How would you find the inverse for this function: f(x)= -2 (squareroot 3x-1)-5, x greater than or equal to one third. I tried doing this through algebra (replacing x with y) but didn't get all the way.

 

[lanedance]

don't bother replacing x with y

just start with $$y = -2 \sqrt{ 3x-1 } -5$$

and rearrange for x(y) this is your inverse function

 

[HallsofIvy]

In other words, lanedance is telling you to do exactly what you say you did. How about showing your work so we can see where your problem is?

 

[HOFBrINCl]

So far I have x=-2(squaroot 3y -1) -5. Then you can make the 5 jump over, and that's as far as I've gotten. What's the next step here?

 

[HallsofIvy]

It's annoying enough when people say "move the 5 to the other side of the equation" but "make the 5 jump over" is just silly! You ADD 5 to both sides of the equation getting $x+ 5= -2\sqrt{3y- 1}$. Now the right hand side is multiplied by -2. You remove that by doing the opposite: dividing by -2:

$$\frac{x+ 5}{-2}= \sqrt{3y- 1}$$

Now you need to get rid of the square root.
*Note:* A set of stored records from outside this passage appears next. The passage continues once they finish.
Compound; Symmetry; Case; Method; Remark; Result
the aqueous oxidation of the Si-Si bond of SiH2(OH)-SiH2PH2 (a cluster model of phosphorus-doped silicon) by peracetic acid; -; 3 further explicit waters, etchant at 1 mol/L, multistep oxidation; LC-ωPBE-D3(BJ)/SMD//B3LYP-D4; this method missed its lab check; "Gibbs energy of the reactant complex relative to the separated reactants (25 °C) 15.5 kJ/mol; Gibbs energy of the intermediate relative to the separated reactants (adduct, 25 °C) 82.0 kJ/mol; Gibbs energy of the second transition state relative to the separated reactants (Si-O forms, Si-Si breaks and O-O breaks, 25 °C) 100.0 kJ/mol; Gibbs energy of the product complex relative to the separated reactants (25 °C) -515.3 kJ/mol"
gas-phase dissociative ionization e⁻ + TaCl(NMe2) → TaCl⁺ + NMe2 + 2 e⁻; -; -; PBE0-D3(BJ)//ωB97X-D3(BJ); "not checked against measurements; a ground state's spin is unsure"; thermochemical threshold energy at 0 K 11.57 eV
gas-phase reaction [Sb(OH)3]2 → 2 Sb(OH)3; -; -; a collision-limit estimate on ωB97M-V//PBE0-D3(BJ); not checked against measurements; log10 of an upper bound on the high-pressure rate constant in s⁻¹ (200 °C) 12.9
acetylacetonate species Ir(C₂H₄)(acac) adsorbed on the (111) face of iridium; -; acac: acetylacetonate; rev-vdW-DF2; -; "net Bader charge on the adsorbate -0.10 e; work function change on adsorption (one adsorbate per 1.61 nm²) -1.04 eV; highest harmonic wavenumber of the adsorbate 3109 cm-1"
NbOI₂-structured monolayer NbOBr₂; -; with +1% biaxial strain applied, after relaxing an initially polar structure; LDA; not checked against measurements; "valence band maximum relative to the vacuum above -5.812 eV; conduction band minimum relative to the vacuum above -5.099 eV"
a-Ga-Zn-O (Ga:Zn = 1:2) containing an H_i defect; -; q = +1, H attached to an O that binds Ga at 1.90 Å, Ga at 2.24 Å and Zn at 2.28 Å, with the second-nearest O 1.85 Å from H; r2SCAN; "a learned potential made the glass; this method's wavenumbers just missed their lab check"; "harmonic O-H stretch wavenumber 3436 cm-1; O-H bond length 0.979 Å; Bader charge of H 0.60 e"
reaction Ta(N(CH3)2)4(NH2)* → Ta(N(CH3)2)4(NH)* + H* on N-terminated ε-TaN(10-11); -; -; harmonic transition-state theory on r2SCAN+rVV10//rev-vdW-DF2; the same calculation in rev-vdW-DF2 missed its lab check on barriers; "log10 of the forward rate constant in s⁻¹ (200 °C) 6.6; log10 of the forward rate constant in s⁻¹ (300 °C) 7.7; log10 of the forward rate constant in s⁻¹ (400 °C) 8.5; log10 of the backward rate constant in s⁻¹ (300 °C, per site at unit coverages) -7.3"
amorphous In-Zn-O with In:Zn = 5:1; -; "In atom (bonded to 5 O; 3.72 Å from the defect) at an O vacancy (charge +2; the missing O was bonded to 1 In and 2 Zn; nearest metals In at 2.4 Å, Zn at 2.4 Å, Zn at 2.7 Å, In at 3.6 Å and In at 3.7 Å)"; HSE06 on r2SCAN geometries; "such values missed their lab check, which had only other elements; a learned potential made the glass"; quadrupole coupling C_Q of ¹¹⁵In 241 MHz
gas-phase dissociative electron attachment e⁻ + acnac → CH3C(O)CHC(CH3)NCH2 + H⁻; -; parent molecule: the neutral radical of the 4-methylamino-3-penten-2-onato ligand; PBE0-D3(BJ)//ωB97X-D3(BJ); not checked against measurements; thermochemical threshold energy at 0 K 1.44 eV
Al(CH3CH(CH2)CH3)(Me-amd) adsorbed on Al/Ir-terminated IrAl(110); -; Me-amd: N,N'-dimethylacetamidinate; rev-vdW-DF2; -; "shortest bond from adsorbate Al to surface Ir 2.44 Å; shortest bond from adsorbate Al to surface Al 2.92 Å; shortest bond from adsorbate N to surface Al 2.13 Å; longest Al-C bond length within the adsorbate 2.44 Å; longest C-C bond length within the adsorbate 1.53 Å; C-H bond length within the adsorbate 1.15 Å"
free-standing (111) slab of polar orthorhombic (Pca21) Hf₀.₅Zr₀.₅O₂ with 5 cation layers; -; polar c axis, alternating Hf/Zr planes, 2 × (O → 2 F) per 45 Å² surface cell on each side; r2SCAN+rVV10; not checked against measurements; "mean bond length of O bound to 4 cations (at the polarization's negative face) 2.19 Å; mean Bader charge of O bound to 4 cations (at the polarization's negative face) -1.35 e"
wurtzite ZnO; -; (0001) film at -1% biaxial strain, uniform polarization reversal through the layered hexagonal structure; r2SCAN+rVV10; "this method missed its lab check; real films switch at far lower fields"; "intrinsic coercive field from the path's steepest slope (forward) 34.5 MV/cm; intrinsic coercive field from the path's steepest slope (backward) 34.4 MV/cm"
the reaction CH3O* → CH3* + O* on Ni/Si-terminated NiSi(010) (axes b < a < c); -; -; harmonic transition-state theory on optB88-vdW//rev-vdW-DF2; the same calculation in rev-vdW-DF2 missed its lab check on barriers; "log10 of the forward rate constant in s⁻¹ (200 °C) 1.0; log10 of the forward rate constant in s⁻¹ (300 °C) 3.2; log10 of the forward rate constant in s⁻¹ (400 °C) 4.9; log10 of the backward rate constant in s⁻¹ (300 °C, per site at unit coverages) -7.9"
2H-tungsten diselenide; P6₃/mmc; Zn substitutional on W (Zn_W); r2SCAN+rVV10 with HSE06 band edges; -; "zero phonon line (hole capture at charge -2) 1.11 eV; relaxation energy (hole capture at charge -2) 0.04 eV; emission width at 300 K (hole capture at charge -2) 0.11 eV"
hydroxylated monoclinic ZrO₂(-111) surface (4.5 bridging OH/nm²); -; "surface Zr atom (bonded to 6 O, and to O of the adsorbate; 1.6 Å below the adsorbate-free surface's top heavy atom) beside reacted tBuCOOH (split into C5H9O2 (on Zr) and H (on O)), adsorbed at a surface density of 0.75 × 10¹⁴ per cm²"; PBEsol ΔSCF on r2SCAN+rVV10 geometries; "its lab check passed, but had no case like this; other products may be lower; less sure for a transition metal in a compound"; core-level Zr 3d5/2 binding-energy shift (relative to the substrate's own line) -0.02 eV
Si(nPr)Cl3 adsorbed on Si(100)-(2×1), with one OH and one H on each dimer, and every OH on the same side of the row; -; 0.85 intact molecules per nm²; ωB97M-V//r2SCAN+rVV10; not checked against measurements; adsorption energy (negative if bound) -0.56 eV
InGaZnO₄ in a low-density amorphous state at 4.75 g/cm³; -; "In atom (bonded to 5 O; 3.54 Å from the defect) at interstitial H (charge +1; as a hydroxyl; nearest metals Zn at 2.4 Å, In at 2.5 Å, Zn at 2.8 Å, Zn at 2.9 Å and Ga at 3.2 Å)"; r2SCAN; "not checked against measurements; a learned potential made the glass; includes a lasting rearrangement of the glass; without the cell's charged background, about 0.2 eV higher per unit of positive charge; with the core hole its sign may differ"; "initial-state In 1s binding-energy shift (relative to its element's mean in the defect-free film) 0.22 eV; initial-state In 1s binding-energy shift (relative to the same atom without the defect) 0.06 eV"
the gas-phase dissociative ionization e⁻ + BH2(NMe3) → BH(NMe3)⁺ + H + 2 e⁻; -; -; B2GP-PLYP-D3(BJ)//ωB97X-D3(BJ); not checked against measurements; thermochemical threshold energy at 0 K 9.63 eV
antipolar Pbca phase of Hf₀.₅Zr₀.₅O₂ with 12.5% of the cations replaced by Gd, another 6.25% by Ge and 3.12% of the O atoms removed for charge compensation; -; stress-free, Hf₁₃Zr₁₃Gd₄Ge₂O₆₂ SQS supercell, one configuration; r2SCAN; not checked against measurements; energy relative to the polar Pca21 phase 7.9 meV per formula unit
surface decomposition of RuH₂(PF₃)₂* to RuH(PF₃)₂* + H* on the Al termination of RuAl(100); -; -; harmonic transition-state theory on optB88-vdW//rev-vdW-DF2; the same calculation in rev-vdW-DF2 missed its lab check on barriers; "log10 of the forward rate constant in s⁻¹ (200 °C) -0.2; log10 of the forward rate constant in s⁻¹ (300 °C) 2.2; log10 of the forward rate constant in s⁻¹ (400 °C) 3.9; log10 of the backward rate constant in s⁻¹ (300 °C, per site at unit coverages) 6.4"
the gas-phase ion-pair formation e⁻ + HfCpH3 → HfH3⁺ + Cp⁻ + e⁻; -; -; B2GP-PLYP-D3(BJ)//ωB97X-D3(BJ); not checked against measurements; thermochemical threshold energy at 0 K 10.59 eV
HI(ads) on clean Ru(0001); -; 0.99 intact molecules per nm²; rev-vdW-DF2; at best metastable, as a reacted form is lower in r2SCAN+rVV10; shortest bond from adsorbate I to surface Ru 2.68 Å
hafnia; Pca2₁; F substitutional on O (F_O), charge 0, spin 1/2, on the O site with 3 Hf at a mean 2.10 Å, about C1 symmetry, nucleus: Hf with 7 O at 2.06 to 2.25 Å, 3.16 Å from the atom with the most spin; DD-PBE0 on HSE06 geometries; "hardly checked against measurements for such a metal; this charge is never the stable one; the electron may be partly the host's own; the orbital term is left out, and may be large; the isotropic part lacks core polarization"; "isotropic ¹⁷⁷Hf hyperfine coupling a -4.79 MHz; axial ¹⁷⁷Hf hyperfine coupling b (A∥ = a + 2b) 8.26 MHz"
H₂S(ads) on clean Re(0001); -; 0.95 intact molecules per nm²; RPBE; "the same calculation in r2SCAN+rVV10 missed its lab check; at best metastable, as a reacted form is lower in r2SCAN+rVV10"; adsorption energy (negative if bound) -0.49 eV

What is the opposite of taking the square root?

 

[HOFBrINCl]

haha, I've always said "make this or that jump over"! let's see, now I've come up with the complicated looking answer: y= (x+5/-2) squared, divided by 3 and +1. just looking at this it doesn't seem right, but I don't think I missed a step here.

 

[HallsofIvy]

Well, you don't need that "-2 squared" in the denominator- it's just 4.
y= (x+5)^2/12+ 1.

 

[Mentallic]

Be careful when manipulating equations in ways other than adding/subtracting. There is no jumping, leaping, or any other form of hopping in that sense :tongue2:

So you squared both sides:

$$3y-1=\frac{(y+5)^2}{(-2)^2}$$

Now, when dividing, be sure to divide EVERY term on both sides of the equation.

e.g. $$ax+b=c$$
solving for x: divide by a: $$x+\frac{b}{a}=\frac{c}{a}$$
and now isolate x by 'jumping' that 'thing' to the other side: $$x=\frac{c}{a}-\frac{b}{a}=\frac{c-b}{a}$$

It can also be done like this:
$$ax+b=c$$
$$ax=c-b$$
$$x=\frac{c-b}{a}$$

ok. See if you can apply this to the question now